Mistrust in the Trust
BY MAUREEN DOWD
WASHINGTON —
Finally, Al Gore got wise.
He has called
in America's leading trust-buster.
He has stopped
treating W. as a hapless daddy's boy and started treating him
as the face
of the ruthless Bush family cartel.
The latest addition
to the Gore legal armada is David Boies, the cunning litigator
who beat Microsoft
to a pulp in court and showed it to be a monopoly that
unfairly stifled
the competition.
Mr. Boies, whose
knit ties and Macy's suits belie the fact that he is a killer
from Wall Street,
showed up in Tallahassee yesterday declaring that the
judge's decision
that seemed to be a Gore defeat was really a Gore victory.
If the Democrats'
Perry Mason could turn Bill Gates into a stumbling
incompetent
in a deposition, I shudder to think what he could do with W.
The New York
lawyer (whose firm is also taking on price-fixing in the art
world cartel
of Sotheby's and Christie's) is making the same argument
about Florida
voters that he once made about computer customers: They
have a right
to choose their products freely.
"The voters have
spoken and the votes ought to be counted," Mr. Boies said last night.
W. campaigned
on the issue of restoring trust. But it turns out he meant restoring the
Family Trust.
The Bush monopoly,
after all, has operated in the interregnum with the
same arrogant
philosophy as the Microsoft monopoly: You can have all the
choice you want
— as long as you choose us.
When questioned by Mr. Boies about stifling fair competition, Mr. Gates would get petulant.
W. is just the
same. The Bush family's elitist mantra — "We were born to
rule. We know
best. Leave it to us." — was echoed at Microsoft. Both
monopolies simply
assumed that Americans should want what they were
selling. Anybody
who disagreed shouldn't count — or get counted.
Ever since the
vice president refused to withdraw from the marketplace,
W. has snippily
comported himself as president-elect.
W. keeps acting
as though he needs to get busy with a transition, even
though all he's
doing is giving jobs to all the old Bush family retainers and
tiresome former
Bush White House officials who are already sitting around
the ranch with
him.
How much time and imagination does that take?
The Bushes are
treating Florida as possessively as Microsoft treated the
rest of the
computer industry. Jeb Bush runs the Florida subsidiary of Bush
Inc. and was
supposed to roll over Mr.
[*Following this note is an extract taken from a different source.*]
Os₂Si in Cmcm, no. 63 by r2SCAN meta-GGA => net spin moment 0.00 μ_B/atom
AlFe₄Ta₂V in P4/mmm, no. 123 by r2SCAN meta-GGA => largest atomic magnetic moment 1.46 μB, magnetisation μ0M 0.00 T, magnitude of the spin polarisation P at the Fermi energy 0.00 %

Gore the way Microsoft rolled over
rivals in the
browser war.
But once Jeb
failed to achieve market dominance in his region, it fell to his
subordinate,
Katherine Harris, Florida's secretary of state, to use her
"discretion"
to muscle out the interlopers. She knows that if she succeeds,
there might
be a big bonus from Bush Inc.: a cushy job as an ambassador
or perhaps support
for a Senate run.
James Baker's
strong-arm tactics are reminiscent of those Microsoft
executives who
acted like thuggish enforcers of their leader's will, warning
that their company
was so important that any kind of assault on them
would be bound
to undermine the stability of the Republic and destroy
capitalism and
impede the march toward high-tech prosperity.
Mr. Baker held
a press conference yesterday morning to warn of dire
consequences
if W. was not immediately installed in the executive suite.
But just as
the Bush Inc. not-so- Velvet Hammer was pompously lecturing
about international
uncertainty and "disturbed" markets, the Nasdaq and
Dow indexes
were sharply rising, running across the bottom of the TV
screen, mocking
his words even as he uttered them.
Mr. Baker keeps
acting as though there's some phantom populace
impatiently
demanding a swift resolution. That's simply not true.
W., of course,
is eager to slide by with the help of family connections, and
start inaugural
partying. But the rest of us are perfectly content to wait for
the arithmetical
truth. (And not Mr. Gore's selective truth either, cleaving
to Democratic
counties.)
It is not the
tie, but the grating behavior of the contenders in the tie, that is
trying American
patience.
At least there's
this to be grateful for: Johnnie Cochran hasn't shown up on
the Gore legal
team. (If the chads don't fit, you must acquit.)